If Greece were to leave the euro, the country would feel the impact of rapid inflation due to a severely devalued currency, and the quality of life in Greece would continue its decline. Michalis Chrysohoidis, the Greek Minister of Civilian Protection recently said that Greece “will end up in civil war if the country exits the Eurozone.” The riots of the past few years will seem negligible compared to the civil unrest expected if Greece defaults on her debt and, according to a UBS study, the country’s GDP experiences a 50% decline.
But as a “Grexit” becomes more and more likely, the government is plagued by a cash flow dilemma that lead to the withdrawal of 13 billion euros in January alone. Some Eurozone economists have predicted that the Greek government will run out of money by the second week of April, a reality of which Tsipras is cognizant; this past week, the government auctioned 1 billion euros in treasury bills in order to pay government workers and already-reduced pensions.
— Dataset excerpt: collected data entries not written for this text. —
Computed values

r2SCAN+U predicts that Cl6LiVW (R3) has an average volume per atom of 21.5 Å^3/atom.

PBE gives CrHfO6Ta (P42nm) a maximum on-site magnetic moment of 2.38 Bohr magnetons, a magnetization of 0.00 T and an energy gain of the FM state over the most stable alternative spin configuration of -3 meV per magnetic atom.

r2SCAN+rVV10 predicts that BrCs5I4 (I4/m) has a ρ of 3.81 g cm⁻³ and an atomisation energy per atom of 2.93 eV/atom.

the Hubbard-I limit (on PBEsol, with multiplets scaled to measurement) predicts that C2KO6Yb (R-3) has an energy to transfer an electron from the filled bands into the 4f shell of 3.5 eV and a valency of the lanthanide ion within Hubbard-I of 3.

PBE predicts that DyMg3 (P63/mmc) has a heat of formation of -0.07 eV/atom.

r2SCAN gives NiS6Ta3 (P6322) a heat of formation of -1.15 eV/atom.

PBE gives Pb2Pd3S2 (Imma) a magnetic moment per atom of 0.00 μB/atom.

r2SCAN+rVV10 gives MgS3Sr2 (P-3m1) an incompressibility of 61 GPa.

r2SCAN gives BIrPt7Rh (R3m) a heat of formation of -0.08 eV/atom.

r2SCAN gives magnesium boron nitride (Mg3BN3) (Cmcm) a heat of formation of -0.94 eV/atom.

r2SCAN+U gives KO4TlV (P-3m1) (no spin) an average volume per atom of 16.2 Å^3/atom.

r2SCAN gives Na5Se4Tl (C2) a magnetic moment per atom of 0.00 μB/atom.

Experimentally, PdTe2 (P-3m1) has a formation enthalpy of -75.75 kJ/mol (298.15 K, solution calorimetry). r2SCAN gives palladium ditelluride (PdTe2) (P-3m1) a heat of formation of -0.33 eV/atom.

Experimentally, LiF (Fm-3m) has a band gap of 13.6 eV (direct). Experimentally, LiF (cubic, Fm-3m) has a density of 2.64 g/cm³ (298 K). HSE06 gives lithium fluoride (LiF) (P63/mmc) a computed direct gap Eg^dir of 11.39 eV and a ρ of 2.66 g cm⁻³.

r2SCAN gives BaSrPI (P21/m) an average volume per atom of 37.7 Å^3/atom.

r2SCAN+U predicts that MnO6Si2Sr (C2/c) has a maximum on-site magnetic moment of 4.26 Bohr magnetons, a magnetization of 0.00 T and an energy gain of the FM state over the most stable alternative spin configuration of -2 meV per magnetic atom.

r2SCAN predicts that Cr2GdGeSi (I4mm) has an average volume per atom of 17.7 Å^3/atom.

PBE gives AsNaSr (P-62m) a magnetic moment per atom of 0.00 μB/atom.

r2SCANh gives Cs2MnO4V (I-4) a band gap calculated with the r2SCANh hybrid functional of 1.67 eV and an Eg,dir − Eg (r2SCANh) of 0.25 eV.

In experiments on EuTe (phase not stated), the density is 6.48 g/cm³ (298 K, cubic crystals). r2SCAN+rVV10 gives europium telluride (EuTe) (P63/mmc) a ρ of 5.40 g cm⁻³, an energy relative to competing phases of 222 meV atom⁻¹, an atomisation energy per atom of 4.20 eV/atom and a DOS at EF of 0.04 per eV per atom.

r2SCAN gives AgAsP2S6 (P21) a ρ of 3.15 g cm⁻³, an energy relative to competing phases of 15 meV atom⁻¹ and an atomisation energy per atom of 3.26 eV/atom.

HSE06 gives alpha-tetraphosphorus pentasulfide a computed direct gap Eg^dir of 3.29 eV.

r2SCAN+rVV10 gives EuNaS2 (R-3m) an incompressibility of 44 GPa.

the Bethe-Salpeter equation (on r2SCAN's bands) predicts that O14P2Pb3WZn3 (P321) has a BSE binding energy of the lowest singlet exciton of 1.115 eV, a splitting between the lowest singlet and the lowest bright exciton of 83 meV, an energy of the first non-dark singlet exciton relative to the lowest singlet of 0.000 meV, a total oscillator strength of the lowest bright exciton of 0.13 per nm³, a first bright exciton's oscillator strength in its most strongly absorbed polarisation of 0.2 per nm³ and an energy of the lowest singlet exciton relative to the lowest triplet of 373.9 meV.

In essence, Tsipras has until June to convince the European Central Bank and International Monetary Fund that Greece has started and will continue to reform its economy with the goal of becoming a self-sustainable country. In order to achieve this, Greek Parliament will be forced to pass austerity measures that will include further privatizations, pension reductions, and a reformed mode of tax collection. But it is a tall order to expect a radical-leftist to push through legislation that is so clearly capitalist and conservative in its nature. Therefore, Tsipras will have to decide between national bankruptcy and honoring his campaign, because it seems that Tsipras will have to compromise the anti-austerity platform on which he ran if he truly wants the euro to remain in Greece.
This inevitability has become apparent in the past few weeks as the ideology of SYRIZA’s platform, something that captivated the Greek people during the election, is now the source of disunity within the party. Simply put, the party’s ideas oppose the desires of Greece’s lenders. Tsipras is earnestly attempting to run the Greek government along a middle ground that will satisfy both his creditors and people, but it is hard to run on a path that doesn’t exist. Concessions on either side work only infuriate the other; Panagiotis Lafazanis, a leader of SYRIZA’s far-left faction, was angered by Tsipras’ agreement to privatize state assets. Mr. Lafazanis is also angry at the apparent acceptance of the memorandum because of the administration’s failure to annul the present terms of Greece’s bailout.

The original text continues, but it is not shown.